Figure 8 shows BFE measurements for the each of the powders. There is a strong correlation between dynamic flowability and the percentage of spherical particles in the sample. Powders that contained a greater quantity of spherical particles exhibited less resistance to flow than those with fewer. For these powders, the correlation between particle morphology and flow appears to be largely independent of minor differences in particle. The bulk density of the samples was also measured using the FT4 Powder Rheometer in order to assess packing density. The correlation with shape is less robust, possibly due to the influence of other factors, such as particle size, but there remains a clear trend associating greater spherical particle content with enhanced packing efficiency.

These results show that chemical consistency is no guarantee that physical properties, and consequently AM performance, will be identical, and illustrate the value of applying size, shape and flowability measurement to assess the performance of an AM process. Particle size and shape are the parameters that are most easily specified and controlled in the production of metal powders, while flowability and bulk density assessments provide a sensitive, process-relevant interpretation of the impact that changes in these variables may have on performance in an AM process. In this instance, these techniques combine to identify the powder from supplier 1 as being the best choice of the three for AM applications.

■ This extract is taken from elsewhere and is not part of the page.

At the DFT (PBEsol) level, a freestanding sheet of HfSTe (isotropic in-plane strain of +1.5%) shows a lowest optical phonon at the zone centre (negative if imaginary) of 77.26 cm⁻¹. According to SevenNet-l3i5 (machine-learned potential), AlLa2ScO6 (space group R3, No. 146) has a lowest optical phonon at the zone centre (negative if imaginary) of 109.4 cm⁻¹. At the MACE-MPA-0+D3(BJ) (machine-learned potential) level, trigonal Cs3Sb2Br9 (-1% [1-100] uniaxial strain) shows a lowest optical phonon at the zone centre (negative if imaginary) of 18.00 cm⁻¹. According to SevenNet-l3i5 (machine-learned potential), TiMo2AlCo8 (space group P3m1) has a lowest optical phonon at the zone centre (negative if imaginary) of 26.33 cm⁻¹. At the DFT (LDA) level, CdCaF4 (space group P4/mmm, No. 123) (remark: doubtful) shows a lowest optical phonon at the zone centre (negative if imaginary) of 148.7 cm⁻¹. At the DFT (PBEsol) level, WHfC2 (space group P4/mmm, No. 123) shows a lowest optical phonon at the zone centre (negative if imaginary) of 143.8 cm⁻¹. According to DFT (PBE), Zn2TeS (space group P-4m2, No. 115) has a lowest optical phonon at the zone centre (negative if imaginary) of 66.69 cm⁻¹. At the MACE-MPA-0 (machine-learned potential) level, PbSi2C2Sn (space group Imm2) shows a lowest optical phonon at the zone centre (negative if imaginary) of 29.18 cm⁻¹. At the MACE-MPA-0+D3(BJ) (machine-learned potential) level, B2NAs (space group P-4m2, No. 115) ((110) biaxial strain, ε = +0.5%) (remark: doubtful: it relaxed to a cell whose proportions differ from the given one's by over 8%) shows a lowest optical phonon at the zone centre (negative if imaginary) of 308.8 cm⁻¹. According to DFT (PBEsol), InPt3 (space group Pm-3m, No. 221) (fixed Ag3In cell) has a lowest optical phonon at the zone centre (negative if imaginary) of 68.53 cm⁻¹. According to PET-OMat-S (machine-learned potential), Sn6C5Ge (space group Cm, No. 8) has a lowest optical phonon at the zone centre (negative if imaginary) of 61.95 cm⁻¹. According to EAM (force field), Mo2W (space group Fmmm, No. 69) has a lowest optical phonon at the zone centre (negative if imaginary) of 124.5 cm⁻¹. According to DFT (r2SCAN), ScInN2 (space group P4/mmm) (+3% uniaxial strain along [001], other dimensions held) has a lowest optical phonon at the zone centre (negative if imaginary) of 131.3 cm⁻¹. According to DFT (PBEsol), Ga2NiPt (space group P4/mmm, No. 123) has a lowest optical phonon at the zone centre (negative if imaginary) of 72.51 cm⁻¹. At the PET-MAD-S 1.6 (machine-learned potential) level, Tl2CdGeTe4 (space group I-42m) (+2% uniaxial strain along [001]) shows a lowest optical phonon at the zone centre (negative if imaginary) of 21.14 cm⁻¹. At the DFT (PBEsol) level, α-Ti (space group P63/mmc) shows a lowest optical phonon at the zone centre (negative if imaginary) of 127.0 cm⁻¹.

The extent to which AM becomes a mainstream manufacturing option depends equally on the development of AM technology, and the identification of powders that will work efficiently with it, to produce high-quality components. Using complementary techniques, such as advanced automated image analysis and dynamic powder flow measurement, helps manufacturers to identify and specify suitable powders, optimize AM processes, monitor batch consistency, implement effective powder recycling strategies and achieve consistently high-quality parts. These same technologies can also help powder suppliers to optimize their processes to meet the requirements associated with supplying growing and lucrative AM markets. Ensuring a supply chain of consistent and appropriate quality is an essential step towards fully exploiting the considerable potential of AM across all the industries where it can bring benefit and commercial value.